Mon Dec 4th through Sat the 9th, 2017 at Long Beach Convention Center
The authors propose variational memory addressing. It augments
generative models with external memory and hard attention, and
interestingly, derives read and write mechanisms that mimick more
classical probabilistic graphical models than the more sophisticated
mechanisms as in, e.g., neural Turing machines.
In their formulation, external memory acts much like a global variable
in topic models and mixture models, whether they sample a "membership"
given by the hard attention and proceed to generate the local variable
z and data x conditional on memory indexed by this membership. I found
this a particularly useful way of understanding memory in the context
of latent variable models, where writing corresponds to inference.
As the authors note in, e.g., L175-186, it seems the algorithm does
not scale well with respect to the external memory size. This can be
justified mathematically as the the variance of the black box
gradients with respect q(a) parameters increases with the size of a.
It is unlikely that VIMCO can help much in this regard. That said, I'm
impressed that the authors were able to get interesting results with
|M| up to 1024.
This paper is not the first one that addresses variational autoencoders with external memory modules (which the authors falsely claim). For instance,
Chongxuan Li, Jun Zhu, Bo Zhang, "Learning to Generate with Memory," Proc. ICML 2016
solve the same problem, in a match more potent way than this work (I reckon this method as a quite trivial extension of existing VAEs).
Since the authors have failed to identify all the related work, and properly compare to them, this paper certainly cannot be accepted to NIPS.
This paper proposes a memory-augmented generative model that performs stochastic, discrete memory addressing, by interpreting the memory as a non-parametric conditional mixture distribution. This variational memory addressing model can combine discrete memory addressing variables with continuous latent variables, to generate samples only with few samples in the memory, which is useful for few-shot learning. The authors implement a VAE version of their model and validate it for the few-shot recognition tasks on the Omniglot dataset, on which it significantly outperforms the Generative Matching Networks, which is an existing memory-augmented network model.
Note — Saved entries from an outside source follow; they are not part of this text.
Calculated properties

At the revPBE level, the (100) Ni2CuSn surface in Ama2, orthorhombic (8.5 Å thick film) (remark: doubtful: it includes the strain energy of another functional's geometry) shows a surface energy σ of 0.89 J/m2.
At the PBEsol level, the (100) SrPtGe3 surface in I4mm, tetragonal (9.0 Å thick film) shows a surface energy σ of 0.86 J/m2.
According to revPBE, the (110) surface of zinc-blende GaAs in F-43m (16.0 Å film) (remark: doubtful: it includes the strain energy of another functional's geometry) has a surface energy σ of 0.47 J/m2. In the lab, the (110) surface of GaAs (F-43m) shows a surface energy of 0.86 J/m² (zinc-blende, (110) face).
According to r2SCAN, the (11-20) CuPt-ordered In2PAs surface (10.6 Å thick film) (remark: doubtful: it includes the strain energy of another functional's geometry) has a surface energy σ of 0.63 J/m2.
According to r2SCAN+D3(BJ), the (111) face-centered cubic gold surface (9.5 Å thick film) (remark: doubtful: it includes the strain energy of another functional's geometry) has a surface energy σ of 1.25 J/m2. Experiment gives Au (fcc, Fm-3m) a mean surface energy of 1.4 J/m².
At the PET-OMat-S (machine-learned potential) level, the (110) CoPd2Ni2 surface in I4mm, tetragonal (7.4 Å thick film) shows a surface energy σ of 1.85 J/m2.
At the revPBE level, the (110) CsCl-type LiPd surface in Pm-3m, cubic (6.2 Å thick film) shows a surface energy σ of 0.88 J/m2.
According to PET-OMAD-S (machine-learned potential), the (10-10) ScInF6 surface in R-3, rhombohedral (8.1 Å thick film) (remark: doubtful: the cells may differ in a second way, such as a distortion that only some of them made, so their differences needn't come from the stated change) has a surface energy σ of 0.77 J/m2.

Further analysis shows that the proposed model accesses relevant part of the memory even with hundreds of unseen instances in the memory.
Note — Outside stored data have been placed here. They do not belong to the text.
According to r2SCAN+rVV10, C₁₆H₁₅NO₄S in #2 has an average volume per atom of 9.4 Å^3/atom.

At the r2SCAN level, TaMoC in #12 shows an Im ε_inter at ħω = 3 eV of 20 and an Im ε_inter at ħω = 5 eV of 14.

At the r2SCAN level, Au₂O₂(SO₄) in #7 shows a hole eff. mass (b direction) of 4.8 m_0, a hole effective mass at 8° from [101̄] of 7.4 m_0 and a hole effective mass at 13° from [101] of 16 m_0.

According to r2SCAN, Sr₂CoRu₃Si₄ in #115 has a real part of the dielectric function at 633 nm of 3.9 and an ε_2 at 633 nm of 12.

According to r2SCAN shifted to the HSE06 gap, NaBiCd₂O₄ in #119 has a calculated E_onset − E_g of 0.05 eV, an absorption threshold for vertical transitions at α = 10 μm⁻¹ of 2.35 eV, a direct absorption coefficient at 589 nm of 4.8 per μm and an ideal solar cell efficiency for a 0.5 μm thick absorber with direct absorption only of 29.8 %.

According to r2SCAN, Ca₃Ni₆SiB₂ in #166 has a real part of the dielectric function at 633 nm of -4.8 and an ε_2 at 633 nm of 12.

At the r2SCAN level, LaMn₂Rh₃ in #191 shows an electron occupation of the 5d subshell per lanthanum atom of 2.2, an occupied La 5d band center relative to the Fermi level of -2.57 eV, an electron occupation of the 4f subshell per lanthanum atom of 0.2, an occupied La 4f band center relative to the Fermi level of -1.86 eV, an electron occupation of the 3d subshell per manganese atom of 5.5 and an occupied Mn 3d band center relative to the Fermi level of -3.09 eV.

According to r2SCAN, ScRu2GaC in Cmcm has an electric field gradient (EFG) V_zz at carbon nuclei of -3.24 ×10²¹ V/m² and an electric field gradient asymmetry η at the carbon nucleus of 0.24.

According to r2SCAN, Sr₂CuGa₃Sn₄ in #115 has a CIELAB lightness L* of 82, a CIE a* of 1, a CIELAB b* of 2 and a CIE 1976 a,b chroma of 2.

At the r2SCAN level, EuCrO₄(OH) in #14 shows a rate of change of the band gap with pressure of 20.8 meV/GPa, a calculated ∂E_g/∂(ln V) of -1.05 eV, a log-log slope of magnetic moment versus volume of 0.07 and a bulk modulus −V(∂P/∂V) of 50.5 GPa.

According to r2SCAN, Ni₂Ga₂Ge in #164 has a volume-normalised absorption cross-section of a small spherical particle in water over 400–700 nm of 15 μm²/μm³ and a volume-normalised absorption cross-section of a small spherical particle in water over 700–1350 nm of 5.1 μm²/μm³.

According to r2SCAN+rVV10, Cu₃NbTe₃S in #160 has an energy offset between the first and second valence bands of 0.17 eV.

According to r2SCAN, Y4CSe3 in I4/mmm has a hyperbolic spectral bandwidth Δ(ħω) of 0.00 eV and a mean imaginary part of the interband dielectric function from 800 to 2500 nm of 6.4.

At the r2SCAN level, Sr2ZnGeSi2 in P63/mmc shows a mean Bader effective charge Q_B of Sr of 1.36 e, a mean Bader effective charge Q_B of Zn of -0.16 e, a mean Bader effective charge Q_B of Ge of -1.18 e and a mean Bader effective charge Q_B of Si of -0.69 e.

According to r2SCAN, vysotskite (palladium sulfide) has a mean Bader effective charge Q_B of Pd of 0.40 e and a mean Bader effective charge Q_B of S of -0.40 e.

According to r2SCAN+rVV10, Rb₂VSe₅ in #5 has an abs(C_Q) for V of 6.28 MHz and a highest nuclear quadrupole resonance frequency of vanadium of 1.34 MHz.

According to r2SCAN, Co₄Si in #2 has a resistivity × MFP, worst axis of 14.7 ×10⁻¹⁶ Ω m² and a current spin polarization of 87 %.

At the r2SCAN+rVV10 level, RbTlBiBr₆ in #149 shows a m_e* of 4.00 m_0.

According to r2SCAN, Y3Mn2C6 in P63/m has a G-modulus of 66.2 GPa, a Young's modulus E of 172 GPa, a Poisson ratio of 0.30, a mass density of 5.26 g/cm3, a bulk modulus −V(∂P/∂V) of 140 GPa and a universal anisotropy index A^U of 0.52.

At the r2SCAN level, CaPt2Ga in R-3m shows a reflectivity at 450 nm of 54 %, a reflectivity at 550 nm of 57 %, a reflectivity at 633 nm of 61 % and a reflectivity at 650 nm of 61 %.

At the r2SCAN+rVV10 level, C₂H₆N₈O₅ in #2 shows an elastic stiffness C45 of -2.3 GPa, an elastic stiffness C46 of -0.2 GPa and an elastic stiffness C56 of 0.1 GPa.

At the r2SCAN level, RhPdZn6 in P4/mmm shows a N(E_F) of 0.35 per eV per atom.

According to r2SCAN+U+rVV10 shifted to the HSE06 gap, vanadium tetrafluoride (VF₄) in #15 has a refractive index extrapolated to infinite wavelength of 1.65, an electronic part of the relative permittivity (ε_el) of 2.71, a 589 nm refractive index of 1.67, an optical anisotropy Δn in the long-wavelength limit of 0.163, a birefringence Δn at 589 nm of 0.175 and a ν_d of 31.

According to r2SCAN, Ca₂CoSn₈ in #123 has a calculated band-gap energy (incl. SOC) of 0.00 eV.

According to r2SCAN+rVV10 shifted to the HSE06 gap, Cs4BeSb2 in R-3m has a refractive index extrapolated to infinite wavelength of 2.28, an electronic part of the relative permittivity (ε_el) of 5.19, a 589 nm refractive index of 2.86, an optical anisotropy Δn in the long-wavelength limit of 0.290, a birefringence Δn at 589 nm of 0.734 and an absorption threshold for vertical transitions at α = 1 μm⁻¹ of 2.11 eV.

According to r2SCAN, Y₅Ru₄Sn in #123 has an average volume per atom of 20.9 Å^3/atom.

According to r2SCAN+rVV10, AgGaGe2Se6 in Cc has an elastic stiffness C46 of 0.1 GPa.

At the r2SCAN level, Zr₃Co₂Cu₃ in #189 shows a log-log slope of magnetic moment versus volume of 4.67 and a bulk modulus −V(∂P/∂V) of 130 GPa.

At the r2SCAN level, TbWC2 in Pnma shows a N(E_F) of 0.28 per eV per atom.

According to r2SCAN+rVV10, CaPbMgCl₆ in #163 has a mean Bader atomic volume of calcium of 13.0 Å3, a mean Bader atomic volume of lead of 24.4 Å3, a mean Bader atomic volume of magnesium of 5.5 Å3 and a mean Bader atomic volume of chlorine of 32.6 Å3.

At the r2SCAN+rVV10 level, Mo₂TeS₃ in #156 shows a mean Bader effective charge Q_B of Mo of 1.15 e, a mean Bader effective charge Q_B of Te of -0.25 e and a mean Bader effective charge Q_B of S of -0.68 e.

At the r2SCAN level, Li₂SrZnF₆ in #146 shows an effective hole mass parallel to the ab plane of 24 m_0 and a m_h* along c of 18 m_0.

- Performing discrete, stochastic memory addressing for memory-augmented generative model is a novel idea which makes sense. Also, the authors have done a good job in motivating why this model is superior to soft attention approach.
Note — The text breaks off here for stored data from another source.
When a carbon atom occupying a bismuth lattice site (CBi) in cubic La₃Cu₃Bi₄ in I-43d, no. 220 is calculated with DFT-HSE06, the transition level above valence band (0/-1) is 0.01 eV and the transition level below conduction band (0/-1) is 0.52 eV.
We ran r²SCAN with HSE06 band edges on an aluminum atom occupying a zinc lattice site (AlZn) in tetragonal ordered Cd₀.₅Zn₀.₅S in P-4m2, no. 115 and found that its transition level above valence band (+1/0) is 2.51 eV and its transition level below conduction band (+1/0) is 0.03 eV.
When a magnesium atom occupying a gallium lattice site (MgGa) in monoclinic ordered In₀.₂₅Ga₀.₇₅N in Cm, no. 8 (Wyckoff 2a, (x, y, z) = (0.75, 0, 0.09), μi fixed by the compound's decomposition products) is calculated with r²SCAN with HSE06 band edges, the formation energy with Fermi level at valence band top (charge 0) is 1.61 eV and the formation energy with Fermi level at valence band top (charge -1) is 1.68 eV.
When the (001) surface of La2ScRhO6 in P21/c (ending in half a plane of La2O2 over 2 O) is calculated with DFT-r2SCAN, the empty surface states below conduction bottom is 1.34 eV and the tensile surface stress averaged over directions is 0.0 N/m.
We ran r²SCAN+rVV10 on the (101) surface of C3H8Cl5N2NaO2Os in P-1 (ending in H over O, from the bulk band edges) and found that its ionization potential is 5.69 eV.
When the (001) surface of orthorhombic Ca2Si in Pnma (ending in Ca over Si, from the bulk band edges) is calculated with DFT-r2SCAN, the electron affinity is 2.07 eV.
When a random alloy of Hf0.37Zr0.63Se2 in P-3m1 is calculated with r²SCAN+rVV10, the mean nearest neighbour distances (Hf–Se) is 2.67 Å and the mean nearest neighbour distances (Zr–Se) is 2.69 Å.
When a nitrogen atom occupying a sulfur lattice site (NS) in tetragonal AgCuCdSiS₄ in I-4, no. 82 is calculated with r²SCAN with HSE06 band edges (remark: further charges may be stable), the zero phonon line (electron capture at charge 0) is 1.35 eV, the relaxation energy (electron capture at charge 0) is 0.23 eV, the mean phonon energy (electron capture at charge 0) is 51 meV, the classical barrier to nonradiative capture (electron capture at charge 0) is 1.33 eV, the emission peak if radiative (electron capture at charge 0) is 1.12 eV and the emission width at 300 K (electron capture at charge 0) is 0.30 eV.
We ran r²SCAN+rVV10 on the (20-1) monoclinic C₆H₂Cl₃OTl surface in C2/c, no. 15 (outermost layer Cl, subsurface TlHOCl, from the bulk band edges) and found that its electron affinity is 2.35 eV.
We ran DFT-r2SCAN on a neutral Er vacancy in ErSi in Cmcm (Er-rich) and found that its formation energy is 3.46 eV.
We ran r²SCAN+rVV10 with HSE06 band edges on a germanium atom occupying an antimony lattice site (GeSb) in cubic Ca₂AuSb in Fm-3m, no. 225 and found that its transition level above valence band (0/-1) is 0.00 eV and its transition level below conduction band (0/-1) is 0.36 eV.
We ran DFT-r2SCAN on the (10-11) rhombohedral Mg₂Rh₃Sb₂ surface in R3m, no. 160 (outermost layer Sb, subsurface Rh, Mg, Rh, Sb and Rh and, on the other side, outermost layer Mg, subsurface Rh, Sb, Rh, Mg and Rh) and found that its mean surface energy is 1.28 J/m² and its mean tensile surface stress averaged over directions is 1.1 N/m.
We ran r²SCAN with HSE06 band edges on F on O's site in Au3ScO6 in P-1 (site 2i at 0.24 0.69 0.15, in equilibrium with the phases into which the crystal would decompose) and found that its formation energy with Fermi level in mid gap is 1.86 eV.
When the (0001) trigonal BaCaAg₂Sb₂ surface in P-3m1, no. 164 (outermost layer a half layer of Ba, subsurface Sb) is calculated with r²SCAN+rVV10, the tensile surface stress averaged over directions is 0.2 N/m.
When a neodymium atom occupying a mercury lattice site (NdHg) in rhombohedral ordered Mg₀.₈Hg₀.₂S in R3m, no. 160 is calculated with r²SCAN with HSE06 band edges (remark: further charges may be stable), the unpaired electrons outside 4f shells (charge +1) is 0.00 and the unpaired electrons outside 4f shells (charge 0) is 1.
We ran DFT-r2SCAN on the (100) cubic TaRuRhZn surface in F-43m, no. 216 (outermost layer a half layer of TaZn, subsurface RuRh) and found that its outer atoms move out from slab middle (Ta) is -0.34 Å and its outer atoms move out from slab middle (Zn) is -0.02 Å.
We ran DFT-r2SCAN on the (001) orthorhombic ScTi₂ surface in Cmcm, no. 63 (outermost layer ScTi₂, subsurface ScTi₂) and found that its moment within spheres of topmost atoms (Ti) is 0.98 μB.
When the (001) tetragonal Mg₂CdZn₂Te₅ surface in I-4m2, no. 119 (outermost layer a half layer of Cd, subsurface Te, from the bulk band edges) is calculated with DFT-HSE06, the ionization potential is 5.54 eV.
We ran r²SCAN+rVV10 on the (100) surface of Sn2GeF8 in C2/m (ending in Sn over 3 F, from the bulk band edges) and found that its electron affinity is 2.60 eV.
We ran DFT-r2SCAN on Bᵢ diffusion in zirconia (monoclinic, 3+ charge state) (remark: this method missed its lab check) and found that its migration barrier (along [0 0 1]) is 0.60 eV.
We ran DFT-r2SCAN on the (101) tetragonal SrIr₂Ge₂ surface in I4/mmm, no. 139 (outermost layer a half layer of Sr, subsurface Ir) and found that its surface energy is 1.48 J/m2.
We ran r²SCAN+U on a neutral oxygen vacancy defect (VO) in trigonal YCrTeO₆ in P-31c, no. 163 (oxygen chemical potential at its upper limit) and found that its formation energy is 3.89 eV.
We ran r²SCAN+rVV10 on monoclinic silicon diselenide in P2₁/c, no. 14 and found that its volume is 27.1 Å³/atom. As measured, SiSe2 (Ibam) has a volume of 28.28 Å³/atom (diffraction).
When an arsenic vacancy defect (VAs) in trigonal SrMg₂As₂ in P-3m1, no. 164 (growth conditions giving the lowest defect formation energy) is calculated with r²SCAN+rVV10 with HSE06 band edges (remark: further charges may be stable), the formation energy with Fermi level in mid gap is 1.14 eV.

- The proposed variational addressing scheme is shown to work well in case of few-shot learning, even in case where existing soft-attention model fails to work.
- The proposed scheme of interpreting the memory usage with KL divergence seems useful.
-Not much, except that the experimental study only considers character data, although they are standard datasets. It would be better if the paper provides experimental results on other types of data, such as images, and compared against (or coupled with) recent generative models (such as GANs)
Overall, this is a good paper that presents a novel, working idea. It has effectively solved the problem with existing soft-attention memory addressing model, and is shown to work well for few-shot learning. Thus I vote for accepting the paper.
- Some typos:
Line 104: unconditioneal -> unconditional
Line 135: "of" is missing between context and supervised.
Line 185: eachieving -> achieving
Table 1 is missing a label "number of shots" for the numbers 1,2,3,4,5,10 and 19.